TASK TO CARRY OUT
Wherever the line with "from about 0.4" sits in the listing below, transcribe from it up to and including the line with "lowest optical-branch frequency", exactly, and leave the remaining lines out.

SOURCE DATA
Computed values

formula  space group  system  method  remark  result  expt.
FePtPdNi  Cmmm  -  LAK  doubtful: it includes the strain energy of another functional's geometry  formation energy from the elements -0.11 eV atom⁻¹  -
Na6S5O  P3  +2% uniaxial strain along [1-100], other dimensions held  WC  -  calculated Eg (direct) 1.102 eV  -
NbWSe2S2  P3m1  -  DFT-LDA  doubtful: it includes the strain energy of another functional's geometry  formation energy from the elements -0.93 eV atom⁻¹  -
ilmenite sodium bismuthate  R-3  -  SevenNet-l3i5 (machine-learned potential)  -  formation energy from the elements -1.17 eV atom⁻¹  -
CsNbWO6  Imma  under biaxial strain of +4.5% in the (100) plane  PET-OMat-S (machine-learned potential)  -  elastic strain energy 49.88 meV/atom; average in-plane stress (tensile positive) 10.30 GPa  -
ordered ZrSe0.5Te1.5  P-3m1  P-3m1 ordering, 20% unlike pairs  DFT-LDA  doubtful: it includes the strain energy of another functional's geometry  formation energy from the elements -0.92 eV atom⁻¹  -
PbSi6C7  R3m  -  RPBE  -  D(E) averaged from about 0.4 eV below to about 0.4 eV above EF 0.032 states/eV per atom  -
La4Zr3O12  R-3  strained +3% in shear between [11-20] and [0001]  MACE-MPA-0 (machine-learned potential)  -  elastic strain energy 2.803 meV/atom; shear stress τ 2.116 GPa  -
Li8PbO6  R-3  -1% biaxial strain in the (11-20) plane  HSE06@PBE  -  calculated band-gap energy 4.11 eV  -
hexagonal La2O3  P-3m1  -3% biaxial strain in the (0001) plane, other dimensions held  DFT (PBE)  -  calculated band-gap energy 3.81 eV  unstrained La2O3 (P-3m1): band gap 5.4 eV
Th2CeO6  Immm  +0.8% uniaxial strain along [001]  MACE-MPA-0 (machine-learned potential)  -  atomic volume 14.4 A^3/atom  -
K2TaSbO6  P4/mmm  -  MACE-MPA-0 (machine-learned potential)  -  lowest optical-branch frequency at the BZ center (negative for an imaginary mode) 53.70 cm^-1  -
HfAl  P4/mmm  -  PET-OMat-S (machine-learned potential)  -  formation energy from the elements -0.35 eV atom⁻¹  HfAl (Cmcm): formation enthalpy -0.4135 eV/atom (direct synthesis calorimetry)
ordered Si3.5Ge1.5C2  Imm2  under biaxial strain of -3% in the (001) plane  DFT (PBEsol)  -  maximum distance from Ge to its first-shell neighbors 2.335 angstrom; perpendicular strain ε⊥ along the (001) normal 2.300 %  -
Sr2PbTiO6  P4/mmm  -  DFT-LDA  -  calculated Eg (direct) 1.666 eV  -
ordered Sn0.1Ge0.1Si0.8  R3m  -  HSE06 hybrid DFT  -  calculated band-gap energy 0.57 eV  -
bcc indium  -  -  DFT (PBEsol)  -  D(E) averaged from about 0.2 eV below to about 0.2 eV above EF 0.470 states/eV per atom; average Fermi velocity 14.89 10⁵ m/s; elastic stiffness constant C11 41.73 GPa; elastic stiffness constant C12 44.98 GPa; elastic stiffness constant C44 10.71 GPa  -
anatase hafnium oxide  -  -  DFT (PBE)  -  crystallographic density Dx 8.238 g cm⁻³; mean nearest-neighbour distance 2.066 angstrom; lattice constant a 4.005 angstrom; c-axis lattice parameter 10.58 angstrom; mean distance between the hafnium site and the 6 closest atoms 2.090 angstrom  HfO2 (phase not stated): density 10.108 g/cm³ (X-ray diffraction)
antimony trisulfide  -  2D sheet, uniaxial Δa/a0 = +0.8%, with a the shortest lattice vector  DFT (PBE)  -  mean nearest-neighbour distance 2.720 angstrom; distance between the outermost atomic planes 6.495 angstrom; distance from sulfur to the closest atom in its first coordination shell 2.673 angstrom; maximum distance from S to its first-shell neighbors 2.910 angstrom; in-plane strain perpendicular to the loading direction -0.222 %  -
MnBiS2Cl  C2/m  under biaxial strain of +1% in the (001) plane  DFT (PBEsol)  doubtful: the gap is so narrow that the bands may be inverted  hole effective mass (harmonic mean over directions) 0.531 m0  -
NaNiVO4  Cmcm  -  DFT (PBEsol)  doubtful  net magnetic moment μ 0.29 μB/atom  -
D023 hafnium trialuminide  -  -  DFT (PBE)  -  elastic stiffness constant C33 202.7 GPa; elastic stiffness constant C44 80.82 GPa; polycrystalline Poisson's ratio ν (Hill average) 0.191; longitudinal wave speed cL in a polycrystal 5.848 km/s; aggregate shear-wave velocity VS 3.614 km/s; Debye temperature derived from elastic moduli 459.9 K  -
MgZn3O4  Cm  +1% uniaxial strain along [001]  PW91  -  atomic volume 12.4 A^3/atom  -
HfSnSe3Te  P3m1  -  PBE+D3(BJ)  -  formation energy from the elements -0.72 eV atom⁻¹  -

WRITTEN ANSWER
PbSi6C7  R3m  -  RPBE  -  D(E) averaged from about 0.4 eV below to about 0.4 eV above EF 0.032 states/eV per atom  -
La4Zr3O12  R-3  strained +3% in shear between [11-20] and [0001]  MACE-MPA-0 (machine-learned potential)  -  elastic strain energy 2.803 meV/atom; shear stress τ 2.116 GPa  -
Li8PbO6  R-3  -1% biaxial strain in the (11-20) plane  HSE06@PBE  -  calculated band-gap energy 4.11 eV  -
hexagonal La2O3  P-3m1  -3% biaxial strain in the (0001) plane, other dimensions held  DFT (PBE)  -  calculated band-gap energy 3.81 eV  unstrained La2O3 (P-3m1): band gap 5.4 eV
Th2CeO6  Immm  +0.8% uniaxial strain along [001]  MACE-MPA-0 (machine-learned potential)  -  atomic volume 14.4 A^3/atom  -
K2TaSbO6  P4/mmm  -  MACE-MPA-0 (machine-learned potential)  -  lowest optical-branch frequency at the BZ center (negative for an imaginary mode) 53.70 cm^-1  -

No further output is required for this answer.